• THE PROBLEM: State the number of lines in the material below that contain the word "maximum", without any other text.

Top of INPUT

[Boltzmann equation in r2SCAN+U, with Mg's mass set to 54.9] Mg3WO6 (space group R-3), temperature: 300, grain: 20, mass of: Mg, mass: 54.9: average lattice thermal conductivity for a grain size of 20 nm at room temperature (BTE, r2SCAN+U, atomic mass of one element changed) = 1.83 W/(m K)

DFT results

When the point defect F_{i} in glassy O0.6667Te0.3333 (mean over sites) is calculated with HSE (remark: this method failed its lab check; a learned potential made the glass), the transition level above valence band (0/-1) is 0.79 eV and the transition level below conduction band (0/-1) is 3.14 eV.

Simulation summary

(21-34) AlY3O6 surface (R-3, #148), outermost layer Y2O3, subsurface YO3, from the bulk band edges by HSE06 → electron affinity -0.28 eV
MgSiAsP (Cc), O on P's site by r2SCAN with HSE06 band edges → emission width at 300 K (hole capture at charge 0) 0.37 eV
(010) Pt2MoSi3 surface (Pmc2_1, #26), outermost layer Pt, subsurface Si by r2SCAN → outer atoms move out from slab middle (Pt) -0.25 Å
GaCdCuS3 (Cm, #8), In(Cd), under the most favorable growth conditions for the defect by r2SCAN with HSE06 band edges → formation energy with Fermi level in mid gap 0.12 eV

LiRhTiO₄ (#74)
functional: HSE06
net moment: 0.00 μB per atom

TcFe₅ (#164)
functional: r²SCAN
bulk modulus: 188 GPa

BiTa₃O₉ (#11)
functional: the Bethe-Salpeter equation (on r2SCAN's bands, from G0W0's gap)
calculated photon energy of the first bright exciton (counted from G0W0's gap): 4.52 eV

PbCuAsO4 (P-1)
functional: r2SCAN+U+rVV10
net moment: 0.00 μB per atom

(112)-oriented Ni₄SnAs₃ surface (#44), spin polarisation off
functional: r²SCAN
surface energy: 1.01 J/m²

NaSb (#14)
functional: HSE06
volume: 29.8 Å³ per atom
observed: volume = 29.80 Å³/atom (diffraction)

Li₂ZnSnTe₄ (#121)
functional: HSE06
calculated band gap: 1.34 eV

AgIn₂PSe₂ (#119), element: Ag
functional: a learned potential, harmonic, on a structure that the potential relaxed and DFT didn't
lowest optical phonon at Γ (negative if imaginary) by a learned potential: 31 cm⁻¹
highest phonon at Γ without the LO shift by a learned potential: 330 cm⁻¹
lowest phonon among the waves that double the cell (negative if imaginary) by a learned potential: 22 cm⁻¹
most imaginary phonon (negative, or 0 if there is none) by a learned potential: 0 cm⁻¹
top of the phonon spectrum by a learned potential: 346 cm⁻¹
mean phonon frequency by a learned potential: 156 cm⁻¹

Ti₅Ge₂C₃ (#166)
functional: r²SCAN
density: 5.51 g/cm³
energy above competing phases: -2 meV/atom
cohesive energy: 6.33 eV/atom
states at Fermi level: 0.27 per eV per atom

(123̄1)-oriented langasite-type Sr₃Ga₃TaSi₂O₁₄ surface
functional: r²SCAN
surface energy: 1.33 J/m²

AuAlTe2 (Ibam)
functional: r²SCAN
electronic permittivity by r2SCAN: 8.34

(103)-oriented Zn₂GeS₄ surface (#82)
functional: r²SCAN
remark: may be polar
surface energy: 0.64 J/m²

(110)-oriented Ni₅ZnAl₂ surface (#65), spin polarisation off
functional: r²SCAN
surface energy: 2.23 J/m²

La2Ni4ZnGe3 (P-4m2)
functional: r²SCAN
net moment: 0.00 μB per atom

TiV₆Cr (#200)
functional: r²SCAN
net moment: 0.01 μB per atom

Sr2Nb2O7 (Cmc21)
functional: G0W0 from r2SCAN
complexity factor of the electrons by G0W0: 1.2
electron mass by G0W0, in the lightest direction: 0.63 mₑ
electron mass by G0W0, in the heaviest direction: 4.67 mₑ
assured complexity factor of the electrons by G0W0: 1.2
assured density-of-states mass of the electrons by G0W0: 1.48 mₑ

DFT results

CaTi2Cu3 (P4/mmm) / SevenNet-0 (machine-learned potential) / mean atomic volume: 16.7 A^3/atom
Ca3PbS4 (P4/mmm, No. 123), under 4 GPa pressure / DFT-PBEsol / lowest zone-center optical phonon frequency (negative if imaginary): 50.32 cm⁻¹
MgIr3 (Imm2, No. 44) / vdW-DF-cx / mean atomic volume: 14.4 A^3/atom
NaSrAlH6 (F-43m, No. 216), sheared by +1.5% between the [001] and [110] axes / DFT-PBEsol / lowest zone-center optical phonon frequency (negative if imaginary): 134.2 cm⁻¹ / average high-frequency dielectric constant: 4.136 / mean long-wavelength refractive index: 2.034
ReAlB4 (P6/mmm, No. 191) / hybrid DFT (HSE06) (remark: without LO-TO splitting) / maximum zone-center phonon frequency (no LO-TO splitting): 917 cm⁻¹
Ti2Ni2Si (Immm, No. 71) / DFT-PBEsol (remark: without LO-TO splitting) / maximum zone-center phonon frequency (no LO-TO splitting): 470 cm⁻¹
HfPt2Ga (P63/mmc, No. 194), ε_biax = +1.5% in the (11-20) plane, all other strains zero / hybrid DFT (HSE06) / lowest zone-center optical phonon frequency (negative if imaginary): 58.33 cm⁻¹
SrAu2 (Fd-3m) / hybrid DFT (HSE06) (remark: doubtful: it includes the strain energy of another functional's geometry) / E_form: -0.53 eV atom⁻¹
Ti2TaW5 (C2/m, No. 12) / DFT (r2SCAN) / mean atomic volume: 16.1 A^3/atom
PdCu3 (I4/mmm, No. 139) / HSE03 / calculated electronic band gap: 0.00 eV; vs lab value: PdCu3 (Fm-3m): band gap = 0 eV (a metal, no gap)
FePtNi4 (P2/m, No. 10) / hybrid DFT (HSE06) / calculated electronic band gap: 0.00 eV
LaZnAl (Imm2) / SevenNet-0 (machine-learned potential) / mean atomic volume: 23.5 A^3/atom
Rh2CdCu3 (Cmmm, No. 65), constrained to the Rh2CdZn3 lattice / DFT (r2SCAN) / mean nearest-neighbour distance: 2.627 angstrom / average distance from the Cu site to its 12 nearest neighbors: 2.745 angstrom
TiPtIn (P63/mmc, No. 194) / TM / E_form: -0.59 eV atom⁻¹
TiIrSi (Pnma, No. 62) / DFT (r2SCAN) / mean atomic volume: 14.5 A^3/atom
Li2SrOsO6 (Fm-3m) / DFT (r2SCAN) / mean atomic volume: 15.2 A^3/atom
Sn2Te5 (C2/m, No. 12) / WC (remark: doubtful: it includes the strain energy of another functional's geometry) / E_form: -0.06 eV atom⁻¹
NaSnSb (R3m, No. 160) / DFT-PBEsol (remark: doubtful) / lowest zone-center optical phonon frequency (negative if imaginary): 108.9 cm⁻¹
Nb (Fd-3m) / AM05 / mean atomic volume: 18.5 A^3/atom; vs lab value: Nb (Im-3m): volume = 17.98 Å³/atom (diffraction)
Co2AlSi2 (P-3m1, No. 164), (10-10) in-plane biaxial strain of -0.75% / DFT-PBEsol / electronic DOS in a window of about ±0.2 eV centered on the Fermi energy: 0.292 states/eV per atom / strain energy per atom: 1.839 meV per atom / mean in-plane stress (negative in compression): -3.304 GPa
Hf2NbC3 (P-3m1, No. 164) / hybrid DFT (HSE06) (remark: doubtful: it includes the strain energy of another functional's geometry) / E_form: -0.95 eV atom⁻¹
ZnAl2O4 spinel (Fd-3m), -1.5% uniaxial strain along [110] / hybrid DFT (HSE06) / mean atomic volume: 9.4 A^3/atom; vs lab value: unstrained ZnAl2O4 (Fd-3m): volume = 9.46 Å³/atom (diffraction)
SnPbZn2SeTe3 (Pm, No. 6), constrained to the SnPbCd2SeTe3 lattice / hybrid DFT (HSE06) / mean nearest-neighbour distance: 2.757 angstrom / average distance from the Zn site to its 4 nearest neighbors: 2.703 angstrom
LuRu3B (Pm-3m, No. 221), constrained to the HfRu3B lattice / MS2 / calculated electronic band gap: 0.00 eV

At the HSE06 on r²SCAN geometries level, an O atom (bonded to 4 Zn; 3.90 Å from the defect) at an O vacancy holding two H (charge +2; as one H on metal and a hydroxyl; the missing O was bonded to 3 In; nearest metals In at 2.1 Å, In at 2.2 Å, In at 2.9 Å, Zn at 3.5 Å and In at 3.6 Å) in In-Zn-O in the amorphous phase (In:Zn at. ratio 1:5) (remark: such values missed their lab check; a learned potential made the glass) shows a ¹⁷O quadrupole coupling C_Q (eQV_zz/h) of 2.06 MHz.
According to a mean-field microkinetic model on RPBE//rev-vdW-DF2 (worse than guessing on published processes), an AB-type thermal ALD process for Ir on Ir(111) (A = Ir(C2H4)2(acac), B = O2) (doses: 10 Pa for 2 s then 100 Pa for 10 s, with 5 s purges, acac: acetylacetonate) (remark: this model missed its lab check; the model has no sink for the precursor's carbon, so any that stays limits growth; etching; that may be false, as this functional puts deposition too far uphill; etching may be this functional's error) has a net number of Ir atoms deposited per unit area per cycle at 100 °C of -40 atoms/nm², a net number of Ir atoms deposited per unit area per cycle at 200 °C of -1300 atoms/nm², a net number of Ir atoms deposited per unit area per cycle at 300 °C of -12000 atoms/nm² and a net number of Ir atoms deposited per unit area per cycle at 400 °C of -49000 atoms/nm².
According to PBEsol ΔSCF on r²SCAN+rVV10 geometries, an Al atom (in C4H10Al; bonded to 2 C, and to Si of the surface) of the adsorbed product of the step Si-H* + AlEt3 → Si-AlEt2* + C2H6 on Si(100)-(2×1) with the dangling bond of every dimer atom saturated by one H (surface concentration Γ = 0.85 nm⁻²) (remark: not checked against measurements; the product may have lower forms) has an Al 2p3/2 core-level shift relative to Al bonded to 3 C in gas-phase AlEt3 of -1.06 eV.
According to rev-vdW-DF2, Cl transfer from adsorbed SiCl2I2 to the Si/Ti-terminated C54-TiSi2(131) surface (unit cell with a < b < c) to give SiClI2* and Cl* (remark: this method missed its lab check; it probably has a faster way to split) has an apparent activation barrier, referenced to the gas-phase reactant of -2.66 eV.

Bottom of INPUT

• ANSWER SPACE: 2